Investigating Fandango Movie Ratings:: Is Fandango still inflating ratings? In October 2015, a data journalist named Walt Hickey analyzed movie ratings data and found strong evidence to suggest that Fandango's rating system was biased and dishonest (Fandango is an online movie ratings aggregator). In this project, I'll analyze more recent movie ratings data to determine whether there has been any change in Fandango's rating system after Hickey's analysis.
Finding the Best Markets to Advertise In: In this project, I'm working for an e-learning company that offers courses on programming and wants to promote these products by investing some money in advertisements. I've been tasked with finding the two best markets to advertise my client's product in.
Mobile App for Lottery Addiction: In this project, I contribute to the development of a mobile app by writing a couple of functions that are mostly focused on calculating probabilities. The app is aimed to both prevent and treat lottery addiction by helping people better estimate their chances of winning. The main goal is to practice applying probability and combinatorics (permutations and combinations) concepts in a setting that simulates a real-world scenario.
Building a Spam Filter with Naive Bayes: In this project, I build a spam filter for SMS messages using the multinomial Naive Bayes algorithm. My goal is to write a program that classifies new messages with an accuracy greater than 80% — so I expect that more than 80% of the new messages will be classified correctly as spam or ham (non-spam).
Winning Jeopardy: Imagine that you want to compete on Jeopardy (a popular TV show in the US where participants answer questions to win money), and you're looking for any way to win. In this project, I'll be working with a dataset of Jeopardy questions to figure out some patterns in the questions that could help you win!
Predicting Car Prices: In this project, I practice using a machine learning workflow to predict a car's market price using its attributes. My primary objective here is to explore the fundamentals of machine learning using the k-nearest neighbors algorithm, while applying this algorithm to a real-world context.

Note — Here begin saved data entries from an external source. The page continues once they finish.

Estimates for ideal, clean interfaces

With ML-r2SCAN+rVV10, we obtain for Sr(111) on TaB(101) (CrB structure) (remark: this method has passed no lab check, and failed one on pairs that react) an interfacial work of separation of 1.92 J/m².

Calculations on Zr3Al3C5(0001)/In(001) with ML-r2SCAN+rVV10 yield an interfacial work of separation of 1.79 J/m².

Calculations on Mo2B(001)/Ni3Si(100) with ML-r2SCAN+rVV10 yield an interfacial work of separation of 6.27 J/m².

With ML-r2SCAN+rVV10, we obtain for TaRu(110)/ZrRh3(110) an interfacial work of separation of 5.57 J/m².

With ML-r2SCAN+rVV10, we obtain for cubic La(110)/SrGa4(112) an interfacial work of separation of 1.91 J/m².

With ML-r2SCAN+rVV10, we obtain for Hf(0001) bonded to cubic perovskite-type SrMoO3(110) (remark: this method has passed no lab check, and failed one on pairs that react) an interfacial work of separation of 3.41 J/m².

With ML-r2SCAN+rVV10, we obtain for CuBS2(101)/SnTe(100) an interfacial work of separation of 0.76 J/m².

Calculations on Y3Ge5(001)/WSi2(101) with ML-r2SCAN+rVV10 yield an interfacial work of separation of 2.16 J/m².

Calculations on Ti2GaN(0001)/GaP(100) with ML-r2SCAN+rVV10 (remark: this method failed a lab check: work of separation) yield an interfacial work of separation of 3.45 J/m².

Calculations on Dy2O3(110)/HfSe3(001) with ML-r2SCAN+rVV10 yield an interfacial work of separation of 0.49 J/m².

With ML-r2SCAN+rVV10, we obtain for Ca2SnO4(010)/Li2O(111) an interfacial work of separation of 1.56 J/m².

Calculations on Pd3Sn(100)/Ag(100) with ML-r2SCAN+rVV10 yield an interfacial work of separation of 3.38 J/m².

With ML-r2SCAN+rVV10, we obtain for PtIn2(111)/Co2MnSi(110) an interfacial work of separation of 2.23 J/m².

With ML-r2SCAN+rVV10, we obtain for I213 Hg3S2Cl2(100) on I-42d CuInTe2(001) an interfacial work of separation of 0.91 J/m².

Calculations on Ti2AlN(0001)/YZn(100) with ML-r2SCAN+rVV10 yield an interfacial work of separation of 3.7 J/m².

With ML-r2SCAN+rVV10, we obtain for Lu(0001)/Cu(111) an interfacial work of separation of 3.51 J/m².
Estimates for ideal, clean interfaces

P42/mnm MnO2(100) on Pm-3m RbCaF3(100); surrogate r2SCAN+rVV10; work of separation 0.81 J/m²
tetragonal FePd (001)/hexagonal WN (10-10) interface; surrogate r2SCAN+rVV10; work of separation 3.52 J/m²
Nb(110) on Sr2TiO4(001) (K2NiF4 structure); surrogate r2SCAN+rVV10 (remark: this method failed a lab check: a work of adhesion's change between two substrates); work of separation 1.38 J/m²
cubic BP (110)/trigonal AlPO₄ (10-10) interface; surrogate r2SCAN+rVV10; work of separation 0.84 J/m²
MoSi2-type TaNi₂ (001)/rhombohedral BaSnF₆ (10-10) interface; surrogate r2SCAN+rVV10 (remark: this method failed a lab check: work of separation); work of separation 0.66 J/m²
Machine-learning estimates, not calculations

- Pm-3m FeNi3(111) on Fmmm Rb2P3(111): estimated r2SCAN+rVV10 (remark: this method failed a lab check: work of separation) work of separation 1.4 J/m²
Machine-learning estimates, not calculations

Y(0001) on HfSi(111) (FeB structure) was studied in surrogate r²SCAN+rVV10 (remark: this method has passed no lab check, and failed one on pairs that react), where its work of separation (WoS) equals 2.72 J m-2.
Estimated by a model fitted to DFT

formula  symmetry  system  theory  result
zircon-type ZrSiO4  -  pair made of a Ga-on-O substitution and a P-on-Si substitution  estimated HSE06 hybrid DFT  binding energy (> 0 is attractive) for Ga_O⁺ + P_Si⁺ ⇌ (Ga_O-P_Si)²⁺ 0.36 eV
alpha-quartz silica  -  pair made of a K interstitial and a vanadium interstitial  ML-predicted HSE06 hybrid DFT  binding energy (> 0 is attractive) for K_i⁺ + vanadium_i²⁺ ⇌ (K_i-vanadium_i)³⁺ -1.33 eV
silicon-I  -  pair made of an As substitutional and a vanadium interstitial  estimated HSE06 hybrid DFT  binding energy (> 0 is attractive) for EF at midgap -0.24 eV
monoclinic ZrO2  P21/c  Ba on Zr's site next to interstitial F  ML-HSE06 hybrid DFT  binding energy (> 0 is attractive) for Ba_Zr²⁻ + F_i⁻ ⇌ (Ba_Zr-F_i)³⁻ 0.47 eV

Predicting House Sale Prices: In this project, I practice building intuition for model based learning, exploring how the linear regression model works, understanding how the two different approaches to model fitting work, as well as some techniques for cleaning, transforming, and selecting features. My primary aim is to explore ways to improve the prior models I have built.
Predicting Bike Rentals: Many U.S. cities have communal bike sharing stations where you can rent bicycles by the hour or day. My goal is to try to predict the total number of bikes people rented in a given hour. To accomplish this, I'll create a few different machine learning models and evaluate their performance.
Building a Handwritten Digits Classifier: In this project, I'll build models that can classify handwritten digits. My goal in doing this is to explore the effectiveness of deep, feedforward neural networks at classifying images.
Creating a Kaggle Workflow: In this project, I explore a workflow to make competing in the Kaggle Titanic competition easier, using a pipeline of functions to reduce the number of dimensions I need to focus on. By defining a workflow for myself, I hope to give myself a framework with which to make iterating on ideas quicker and easier, allowing myself to work more efficiently.